I found Tingley-Hock’s story deep in a piece in the New York Times by reporter Nicholas Casey, so I’ll let him tell Steve’s great story, before I add to it. Here’s what he says, beginning with a quote from Steve.
“If you look at the numbers, it’s hard not to be jaded by this,” said Steve Tingley-Hock, who runs a watchdog group called the Ohio Voter Project and initially discovered the error.
How Mr. Tingley-Hock, a volunteer who doesn’t work for the government, chanced upon such a big mistake shows the kind of unusual backstop the state now depends on to carry out its work correctly.
A database consultant by trade, Mr. Tingley-Hock in recent years developed a hobby of spending his weekends downloading the state’s voter data onto his own laptop where he manages a database that keeps track of every voter in Ohio.

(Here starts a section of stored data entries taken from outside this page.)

Calculated properties

HSEsol gives Zr5Zn(110) surface (P4/mmm, tetragonal) (4.5 Å thick layer) a workfunction of 4.07 eV.
HSE06 hybrid DFT predicts that the (001) surface of AgAs2 (P21/c) (11.5 Å film) has a workfunction of 5.18 eV.
OFR2 predicts that a freestanding sheet of Nb3WSe8 (Cm, monoclinic) (1 monolayer) has a workfunction of 5.42 eV.
r2SCAN+rVV10 predicts that the (001) surface of Zr2In (C2/m) (20.7 Å film) has a workfunction of 3.71 eV.
HSE03 gives Ti3In(111) surface (Pm-3m, cubic) (4.7 Å thick layer) a workfunction of 4.13 eV.
HSEsol gives CoTi2Si2(100) surface (P4/mbm, tetragonal) (11.8 Å thick layer) a workfunction of 4.06 eV.
r2SCAN+rVV10 predicts that MgNiSn2(100) surface (Cmmm, orthorhombic) (6.9 Å thick layer) has a workfunction of 4.33 eV.
DFT (PBEsol) predicts that the (11-20) surface of SrCuGe (P63/mmc) (6.2 Å film) has a workfunction of 3.29 eV.
DFT (PBEsol) predicts that the (001) surface of La3FeC3 (Cmcm) (10.9 Å film) has a workfunction of 2.75 eV.
r2SCAN+SOC gives Sc3Zr(110) surface (P4/mmm, tetragonal) (11.3 Å thick layer) a workfunction of 2.96 eV.
DFT (PBEsol) predicts that a substitutional sulfur impurity at the phosphorus site (site 2 of 4) in a sheet of SiP2 (1 out of 32) (remark: doubtful) has a workfunction of 4.28 eV.
rev-vdW-DF2 predicts that the (100) surface of RuCo2Cu (I-4m2) (7.0 Å film) has a workfunction of 4.93 eV.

“Someone needed to keep a record of what’s happening in the voter population,” said Mr. Tingley-Hock, who thinks the purges are targeting certain demographic groups, especially young voters. “If you want to know what I’m doing on a Saturday morning, it’s downloading these files from the state.”

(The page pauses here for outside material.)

DFT results

1. Nb₄C₃N (space group P4/mmm, no. 123): PBEsol elastic constant C33 686.3 GPa, elastic constant C44 157.4 GPa, Poisson's ratio (Hill average) 0.246, longitudinal speed of sound in a polycrystal 8.549 km/s, transverse speed of sound in a polycrystal 4.963 km/s, elastic Debye temperature 739.8 K
2. BaSrCa2Sb2O (space group I4mm): PBEsol0 elastic constant C33 70.87 GPa, elastic constant C44 25.43 GPa, Poisson's ratio (Hill average) 0.224, longitudinal speed of sound in a polycrystal 4.328 km/s, transverse speed of sound in a polycrystal 2.581 km/s, elastic Debye temperature 279.2 K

Working on a shoestring budget and donations from relatives, he keeps track of similar data from six other states, including North Carolina and Florida, which have both been criticized for voter restrictions.

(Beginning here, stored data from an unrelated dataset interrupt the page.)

Calculated properties

| Crystal | Symmetry | System | Method | Share of the lattice thermal conductivity that is tunnelling between modes at 300 K by the Boltzmann equation in a learned potential [%] | Share of the heat-carrying phonons' scattering that is by four-phonon collisions at 300 K by the Boltzmann equation in a learned potential [%] | Free path beyond which half of the heat is carried at 300 K by the Boltzmann equation in a learned potential [nm] | Lattice thermal conductivity along a at 300 K by the Boltzmann equation in a learned potential [W/(m K)] | Lattice thermal conductivity along b at 300 K by the Boltzmann equation in a learned potential [W/(m K)] | Lattice thermal conductivity along c at 300 K by the Boltzmann equation in a learned potential [W/(m K)] | experiment |
|---|---|---|---|---|---|---|---|---|---|---|
| lanthana (La2O3) | R-3c | temperature: 300 | Boltzmann equation in PET-MAD, on a structure that the potential relaxed and DFT didn't | 5.31 | 4.7 | 52.9 | 6.77 | 6.77 | 4.91 | - |
| CoMn4O5 | Ima2 | temperature: 300 | Boltzmann equation in PET-OMat, on a structure that the potential relaxed and DFT didn't | 6.86 | 8.2 | 24.4 | 4.55 | 5.88 | 8.31 | - |
| MgBeF4 | I41/a | temperature: 300 | Boltzmann equation in PET-MAD, on a structure that the potential relaxed and DFT didn't | 22.13 | 15.4 | 2.2 | 4.13 | 4.13 | 2.06 | - |
| aluminium vanadate (AlVO4) | Cmcm | temperature: 300 | Boltzmann equation in PET-MAD, on a structure that the potential relaxed and DFT didn't | 2.00 | 3.6 | 43.6 | 25.26 | 21.90 | 18.63 | - |
| YN | P63/mmc | temperature: 300 | Boltzmann equation in PET-MAD, on a structure that the potential relaxed and DFT didn't | 3.55 | 6.5 | 7.5 | 8.62 | 8.62 | 11.87 | - |
| Mg4NiO5 | I4/m | temperature: 300 | Boltzmann equation in PET-OMat, on a structure that the potential relaxed and DFT didn't | 3.62 | 7.0 | 75.4 | 19.95 | 19.95 | 23.08 | - |
| barium tin oxide (BaSnO3) | Pm-3m | temperature: 300 | Boltzmann equation in PET-MAD, on a structure that the potential relaxed and DFT didn't | 3.19 | 10.1 | 12.7 | 8.98 | 8.98 | 8.98 | thermal conductivity = 9.7 W/(m K) (polycrystal, 95% dense, 295 K, from thermal diffusivity and heat capacity), thermal conductivity = 9.7 W/(m K) (ceramic, 298 K, 95% dense, laser flash) |
| CuAl3SiAs4Se | P1 | temperature: 300 | Boltzmann equation in PET-MAD, on a structure that the potential relaxed and DFT didn't | 0.82 | 7.6 | 208.2 | 12.27 | 12.24 | 11.68 | - |
| BaHfV2O6 | Cmc21 | temperature: 300 | Boltzmann equation in PET-OMat, on a structure that the potential relaxed and DFT didn't | 10.55 | 6.4 | 12.2 | 3.35 | 3.01 | 1.78 | - |
| K6Cd3V4S16 | I-43d | temperature: 300 | Boltzmann equation in PET-MAD, on a structure that the potential relaxed and DFT didn't | 42.72 | 11.1 | 22.0 | 0.51 | 0.51 | 0.51 | - |
| Li5BaYCdBi2Sb2 | P3m1 | temperature: 300 | Boltzmann equation in PET-MAD, on a structure that the potential relaxed and DFT didn't | 17.22 | 13.3 | 15.5 | 0.99 | 0.99 | 0.63 | - |
| Be2Ge3O8 | P2/m | temperature: 300 | Boltzmann equation in PET-MAD, on a structure that the potential relaxed and DFT didn't | 2.00 | 3.0 | 85.4 | 21.82 | 42.08 | 17.18 | - |
| CaZn2N2 | P-3m1 | temperature: 300 | Boltzmann equation in PET-MAD, on a structure that the potential relaxed and DFT didn't | 2.43 | 6.3 | 33.8 | 10.59 | 10.59 | 8.59 | - |
| CaHf5TiTaCo7Sb7As | R3m | temperature: 300 | Boltzmann equation in PET-MAD, on a structure that the potential relaxed and DFT didn't | 4.56 | 3.8 | 41.5 | 7.78 | 7.78 | 2.12 | - |
| Tl4Al3Si3O12Cl | P-43n | temperature: 300 | Boltzmann equation in PET-MAD, on a structure that the potential relaxed and DFT didn't | 35.24 | 14.0 | 2.9 | 1.59 | 1.59 | 1.59 | - |
| MgNb2O4 | Pmma | temperature: 300 | Boltzmann equation in PET-MAD, on a structure that the potential relaxed and DFT didn't | 1.05 | 3.4 | 37.7 | 7.34 | 33.26 | 27.97 | - |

When Mr. LaRose’s office released the spreadsheet with the list of about 235,000 names to be purged, Mr. Tingley-Hock ran them through his own database and found thousands of names matching active voters.
“It’s a simple query if you have a database management system,” he said. “A guy at his dining room table can figure this stuff out. It’s not rocket science.”
I love this guy! Shoestring. Volunteer. Donations from his family. You look at his website and it seems to still be talking about 2016-17. But, he’s not jaded. He’s determined! Hunkering down on Saturdays at local cafes or his own dining room table, he just saved 40,000 votes. That’s not all. Another half-dozen states benefit from his democratic obsession, including the battlegrounds of Florida and North Carolina, where hanky-panky might have free rein.
Not as many, but some props go to Republican Secretary of State Frank LaRose for making this not only transparent, but in his words “crowdsourcing” the list before people were purged so that super-citizens like Steve and regular citizens can make sure they are squared away as voters and eliminate mistakes on the front-end.
Now once we finish praising Brother Steve and giving at least an attaboy to LaRose, we have to ask the “simple query” to use Steve’s words, why isn’t every state taking the time with their resources to create similar databases and making the lists available on the front end so that a voter purge is really a weeding out of the deceased and wrong addresses, rather than a political tool of voter suppression?